Excerpt to read below:

Beyond the Sticking Point
Mar 1, 2018
by Michael Nosonovsky
It was a clever solution to a modern problem. Automotive engineers at Toyota realized that their new electronic accelerator pedals didn’t provide the kind of tactile feedback that old mechanical pedals did. That missing tactile response made it hard for drivers to maintain the pedal position. So accelerator pedals for Toyota cars at the end of the last decade were designed with a plastic friction device to simulate the mechanical response of older pedals. Problem solved.
Except that the engineers hadn’t properly modeled the friction.
According to a statement released by Toyota in February 2010, “Due to the materials used, wear, and environmental conditions, these surfaces may, over time, begin to stick and release instead of operating smoothly. In some cases, friction could increase to a point that the pedal is slow to return to the idle position or, in rare cases, the pedal sticks, leaving the throttle partially open.” In extreme cases, the accelerator pedal became stuck in a position even after the driver removed his foot, causing uncontrolled acceleration.
The accelerator issue was implicated in multiple accidents, and according to the (possibly exaggerated) claims of some attorneys, the acceleration resulted in 16 deaths and 243 injuries.
A total of 7.5 million vehicles were recalled due to the mechanical sticking of the accelerator pedal. The recall resulted in a loss of about $4.4 billion for the company. While several factors contributed to the crisis, the miscalculation of the potential for friction in the pedal assembly using 3-D simulation software was at least partially responsible.
Sliding friction is a fundamental phenomenon which is present virtually everywhere, so mechanical engineers have to deal with friction and lubrication in various aspects of their work. According to some estimates, more than 10 percent of energy consumed in developed countries is spent on overcoming friction, and 1.0 percent to 1.4 percent of gross domestic product could be saved by the proper application of tribology (the study of friction and wear between solid surfaces in relative motion).
Despite the importance of the sliding friction, our approaches to this phenomenon often remain outdated and rely on centuries-old concepts. New friction theories can help engineers not only avoid costly blunders like the one that affected the Toyota braking system but also come up with elegant new solutions to longstanding challenges.
Sliding friction – the force that resists
The relative motion of two moving bodies in contact with one another – is a fundamental consideration for almost every engineered product. To calculate it, engineers generally turn to the classical Amontons-Coulomb laws of sliding friction. These laws state that the friction force is proportional to the applied normal load and independent of both the apparent or nominal area of contact and the sliding velocity. To calculate the friction force, then, one needs only find the normal load force (that is, the load that is perpendicular to the surface) and multiply it by the coefficient of friction, µ, between the two surfaces, which is found experimentally.
Handbooks for engineers often include values of the coefficient of friction for various pairs of materials in contact. However, these handbooks and tables typically warn that extreme care is needed in using COF data, since the reference data is approximate and the values often span wide ranges. For example, various references provide the COF values for steel on steel between 0.15 and 0.78 for static friction and between 0.1 and 0.42 for sliding friction.

End of Excerpt to read.

▶ [Study questions]
1. Answer these from the friction article.
(a) How many vehicles were recalled because of the mechanical sticking of the accelerator pedal?
(b) Under the Amontons-Coulomb laws, what is the friction force proportional to?
(c) Between which two values do various references place the coefficient of static friction for steel on steel?
2. According to the friction article, why were Toyota's accelerator pedals designed with a plastic friction device? Explain in one to three sentences.

Given data below:

Relaxed structures from a DFT study of one N2 molecule in hydrogenated amorphous silicon nitride (SiN:H) with 20% H (modelled as Si44N62H26)

They can include metastable forms, forms that only their symmetry keeps from distorting, and reference structures, such as a clean host or a free molecule. Many lattices were held, and may come from another functional. Learned potentials proposed many of the starting structures, and made any amorphous part.

A cell of the film with one added N2 (26 H, 64 N and 44 Si atoms), relaxed in r2SCAN+rVV10:
134
Lattice="11.0568 -0.1076 -0.2274 -0.1073 10.9765 0.3192 -0.229 0.3193 11.3428" pbc="T T T"
Si 3.032 9.098 0.367
H 2.938 6.749 0.5
N 1.816 1.229 0.566
N 5.543 1.522 0.776
N 3.572 7.493 0.811
N 4.354 10.069 0.805
N 8.617 0.911 1.04
Si 4.715 3.004 0.986
N 6.069 4.117 1.026
N 8.856 4.023 1.061
H 1.253 4.454 1.178
Si 0.719 10.862 1.222
N 0.745 3.606 1.435
N 1.789 9.528 1.494
Si 6.963 0.975 1.594
Si 1.905 2.376 1.817
H 10.117 8.84 1.84
Si 10.326 3.941 1.939
N 3.394 3.213 2.047
N 10.966 0.17 2.149
Si 7.437 3.736 2.078
N 10.725 8.071 2.104
H 6.574 6.462 2.302
H 5.07 5.25 2.367
N 6.563 10.356 2.354
Si 9.541 1.071 2.523
Si 3.848 7.182 2.533
Si 4.906 10.009 2.477
H 7.308 9.703 2.558
N 7.056 2.154 2.849
N 10.639 5.391 2.765
Si 1.271 8.605 2.821
N 4.277 5.576 2.93
N 9.916 2.706 3.091
N 2.271 7.268 3.131
N 4.455 0.244 3.245
Si 10.124 6.961 3.196
N 4.874 8.425 3.226
N 1.951 1.518 3.328
Si 3.437 4.195 3.495
N 7.832 4.608 3.515
Si 7.22 6.193 3.599
N 8.535 7.319 3.671
Si 0.929 0.219 3.782
N 8.767 0.389 3.945
Si 3.482 1.4 4.064
H 2.247 7.039 4.119
Si 9.106 3.625 4.337
N 1.261 9.528 4.294
H 5.024 11.032 4.329
Si 7.387 1.438 4.433
N 1.943 4.534 4.363
N 4.226 2.998 4.527
Si 0.442 5.366 4.486
Si 5.623 8.256 4.838
N 6.113 6.608 4.928
N 0.225 7.047 4.875
H 1.887 3.772 5.046
N 10.281 4.498 5.25
Si 8.523 7.985 5.272
N 0.306 0.466 5.41
N 8.177 2.633 5.363
N 7.123 9.012 5.388
N 6.152 0.628 5.547
N 9.895 8.984 5.5
N 3.132 0.648 5.578
Si 0.499 8.601 5.623
Si 9.635 10.693 5.551
H 3.595 8.945 5.78
N 4.576 8.84 6.048
Si 4.703 3.715 6.065
H 3.795 4.864 6.132
N 8.388 6.53 6.252
Si 4.57 0.892 6.529
N 6.28 4.361 6.456
Si 6.715 6.065 6.495
Si 9.638 5.398 6.583
Si 7.023 10.28 6.555
Si 1.597 10.976 6.714
Si 7.581 3.295 6.822
N 8.621 10.863 6.919
N 1.248 3.347 7.137
N 1.435 9.164 7.086
N 4.445 2.463 7.255
H 0.803 5.902 7.517
N 8.769 4.285 7.551
N -0.149 6.199 7.694
N 7.364 1.945 7.835
Si 4.745 9.186 7.75
N 1.642 0.724 7.941
Si 8.799 0.944 7.923
H 10.059 1.716 7.89
H 3.899 5.521 7.855
N 6.205 6.791 8.029
N 6.423 9.708 8.053
N 4.044 10.714 8.069
N 0.845 3.521 8.159
H 9.349 3.77 8.208
H 0.729 0.873 8.364
N 3.702 8.026 8.528
H 9.187 8.345 8.594
Si 4.565 6.548 8.654
Si 2.012 8.556 8.742
Si 4.133 2.864 8.928
H 3.084 3.873 9.036
N 9.041 7.429 9.023
Si 10.505 6.527 9.075
Si 2.84 11.174 9.21
Si 6.82 2.248 9.427
Si 7.382 7.119 9.387
N 5.62 3.467 9.592
N 0.901 7.535 9.65
Si 6.979 10.197 9.669
N 3.626 1.437 9.845
N 8.546 11.113 9.778
N 6.236 0.611 9.996
N 10.156 5.193 10.149
N 2.348 9.758 10.051
N 8.221 2.87 10.203
N 7.388 5.618 10.283
N 4.662 6.012 10.274
N 6.856 8.578 10.308
H -0.105 4.686 10.552
Si 5.874 4.881 10.647
H 0.873 7.914 10.599
Si 8.648 4.519 10.696
Si 8.962 1.394 10.76
H 10.392 1.717 10.753
Si 4.805 0.75 10.931
H 2.041 1.717 11.01
H 4.436 6.726 10.98
H 3.76 3.621 11.091
H 6.944 8.443 11.317
H 10.616 10.602 11.296

A cell of the film with one added N2 (26 H, 64 N and 44 Si atoms), relaxed in r2SCAN+rVV10:
134
Lattice="11.0568 -0.1076 -0.2274 -0.1073 10.9765 0.3192 -0.229 0.3193 11.3428" pbc="T T T"
H 10.657 10.328 0.145
Si 3.018 9.137 0.36
H 2.961 6.777 0.489
N 1.754 1.261 0.572
N 5.542 1.556 0.785
N 3.567 7.536 0.815
N 4.331 10.108 0.822
Si 4.715 3.037 0.999
N 6.071 4.144 1.048
N 8.621 0.949 1.063
N 8.863 4.043 1.089
H 1.279 4.527 1.311
Si 0.664 10.898 1.268
N 0.759 3.661 1.464
N 1.749 9.559 1.465
Si 6.962 1.006 1.606
Si 1.898 2.406 1.825
H 10.112 8.836 1.824
Si 10.329 3.969 1.971
N 3.393 3.236 2.059
Si 7.441 3.761 2.102
N 10.73 8.087 2.119
N 10.961 0.209 2.206
H 6.592 6.487 2.315
N 6.573 10.377 2.338
H 5.076 5.283 2.388
Si 3.85 7.216 2.536
H 7.324 9.723 2.521
Si 4.918 10.031 2.476
Si 9.535 1.102 2.554
N 10.648 5.413 2.806
Si 1.271 8.642 2.816
N 7.057 2.178 2.868
N 4.272 5.609 2.937
N 9.921 2.733 3.118
N 2.274 7.307 3.134
N 4.483 0.277 3.233
Si 10.142 6.986 3.223
N 4.887 8.451 3.23
N 1.967 1.546 3.334
Si 3.443 4.223 3.508
N 7.846 4.636 3.536
Si 7.241 6.224 3.613
N 8.553 7.352 3.686
Si 0.944 0.257 3.808
H 5.14 0.076 4.012
N 8.77 0.419 3.973
Si 3.511 1.435 4.045
H 2.25 7.093 4.127
N 1.275 9.562 4.294
Si 9.116 3.649 4.364
N 1.951 4.551 4.395
Si 7.391 1.467 4.454
N 4.248 3.033 4.524
Si 0.452 5.39 4.528
Si 5.647 8.287 4.841
N 6.139 6.642 4.938
N 0.239 7.077 4.905
H 1.882 3.763 5.047
N 10.304 4.497 5.286
Si 8.551 8.014 5.287
N 0.328 0.5 5.434
N 8.176 2.664 5.385
N 7.148 9.039 5.403
N 3.173 0.669 5.546
N 9.919 9.022 5.53
N 6.161 0.654 5.55
Si 0.53 8.643 5.635
Si 9.649 10.733 5.578
H 3.615 8.979 5.776
N 4.597 8.874 6.044
Si 4.71 3.748 6.069
H 3.789 4.886 6.141
N 8.428 6.552 6.262
Si 4.586 0.923 6.522
N 6.28 4.404 6.455
Si 6.746 6.096 6.503
Si 9.66 5.395 6.619
Si 7.036 10.313 6.564
Si 1.648 11.034 6.708
Si 7.565 3.334 6.834
N 8.619 10.922 6.935
N 1.507 9.207 7.081
N 4.459 2.491 7.25
N 8.75 4.311 7.577
H 0.83 5.682 7.585
N -0.083 6.1 7.736
Si 4.762 9.219 7.744
N 7.324 1.991 7.843
N 1.746 0.886 7.883
Si 8.763 1.016 7.935
H 10.024 1.797 7.914
H 3.95 5.526 7.869
N 6.244 6.81 8.041
N 6.431 9.739 8.058
N 4.048 10.742 8.058
H 0.909 1.35 8.213
H 9.322 3.79 8.236
H 9.192 8.135 8.38
N 3.747 8.04 8.519
N 10.528 9.597 8.607
Si 4.605 6.564 8.66
Si 2.069 8.548 8.736
Si 2.961 0.244 8.882
Si 4.091 2.895 8.913
H 2.972 3.851 8.955
N 9.072 7.326 8.988
Si 10.564 6.468 9.103
Si 6.778 2.274 9.44
Si 7.415 7.113 9.397
N 8.577 0.231 9.479
N -0.208 10.504 9.542
N 5.576 3.505 9.595
N 0.982 7.479 9.652
Si 6.963 10.23 9.679
N 3.604 1.476 9.864
N 6.187 0.63 9.994
N 2.384 9.778 10.025
N 8.167 2.904 10.235
N 10.179 5.167 10.198
N 7.388 5.635 10.318
N 4.673 6.05 10.289
N 6.917 8.597 10.306
H 0.966 7.858 10.603
H 10.367 1.767 10.718
Si 8.642 4.532 10.725
H -0.092 4.701 10.738
Si 5.869 4.904 10.666
Si 8.937 1.439 10.775
Si 4.781 0.786 10.947
H 2.002 1.718 11.023
H 4.467 6.782 10.981
H 3.754 3.665 11.109
H 7.025 8.466 11.314

A cell of the film with one added N2 (26 H, 64 N and 44 Si atoms), relaxed in r2SCAN+rVV10:
134
Lattice="11.0568 -0.1076 -0.2274 -0.1073 10.9765 0.3192 -0.229 0.3193 11.3428" pbc="T T T"
Si 3.019 9.061 0.394
H 2.926 6.711 0.526
N 1.805 1.19 0.594
N 5.531 1.484 0.804
N 3.559 7.455 0.838
N 4.342 10.031 0.832
Si 4.704 2.966 1.014
N 8.606 0.872 1.067
N 8.845 3.984 1.089
N 6.059 4.078 1.054
H 1.245 4.421 1.218
Si 0.707 10.823 1.25
N 0.735 3.57 1.462
N 1.778 9.49 1.523
Si 6.951 0.936 1.621
Si 1.894 2.339 1.845
H 10.106 8.8 1.87
Si 10.315 3.902 1.967
N 3.383 3.174 2.076
Si 7.426 3.696 2.105
N 10.714 8.031 2.132
N 10.953 0.129 2.178
H 6.563 6.422 2.33
H 5.059 5.211 2.394
N 6.552 10.317 2.38
Si 4.895 9.97 2.503
Si 9.529 1.031 2.551
Si 3.836 7.143 2.56
H 7.297 9.664 2.585
N 10.629 5.351 2.795
Si 1.26 8.566 2.849
N 7.045 2.114 2.876
N 4.265 5.537 2.957
N 9.905 2.667 3.118
Si 10.113 6.921 3.225
N 2.259 7.229 3.159
N 4.445 0.204 3.272
N 4.863 8.386 3.253
N 1.941 1.477 3.353
Si 3.427 4.156 3.524
N 7.822 4.569 3.543
Si 7.21 6.154 3.627
N 8.525 7.279 3.699
Si 0.918 0.18 3.81
N 8.755 0.35 3.973
Si 3.472 1.361 4.091
H 2.237 7.001 4.148
N 1.251 9.489 4.322
Si 9.096 3.585 4.365
N 1.933 4.495 4.393
H 5.014 10.993 4.356
Si 7.376 1.399 4.461
Si 0.433 5.327 4.516
N 4.217 2.959 4.554
N 0.214 7.008 4.904
Si 5.611 8.216 4.865
N 6.102 6.568 4.955
H 1.879 3.737 5.08
N 10.271 4.458 5.279
Si 8.511 7.946 5.3
N 0.294 0.428 5.437
N 8.167 2.594 5.391
N 7.112 8.973 5.415
N 9.884 8.945 5.527
N 3.121 0.61 5.605
N 6.141 0.589 5.574
Si 9.623 10.654 5.578
Si 0.488 8.562 5.652
H 3.584 8.909 5.805
Si 4.693 3.675 6.092
N 4.565 8.801 6.075
H 3.786 4.825 6.158
N 8.376 6.49 6.28
N 6.27 4.321 6.484
Si 6.703 6.025 6.523
Si 4.559 0.853 6.556
Si 9.627 5.36 6.612
Si 7.011 10.241 6.582
Si 1.586 10.939 6.742
Si 7.571 3.255 6.85
N 8.609 10.823 6.946
N 1.423 9.127 7.115
N 1.23 3.351 7.204
N 4.435 2.424 7.282
H 0.791 5.867 7.545
N 8.758 4.247 7.579
N -0.161 6.163 7.723
Si 4.732 9.147 7.777
H 10.047 1.673 7.918
N 7.353 1.905 7.862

End of Given data.

▶ [Answers]
1.
(a) 7.5 million.
(b) The applied normal load.
(c) Between 0.15 and 0.78.

2. The new electronic pedals didn't provide the kind of tactile feedback that old mechanical pedals did, which made it hard for drivers to maintain the pedal position. The plastic friction device was meant to simulate the mechanical response of the older pedals.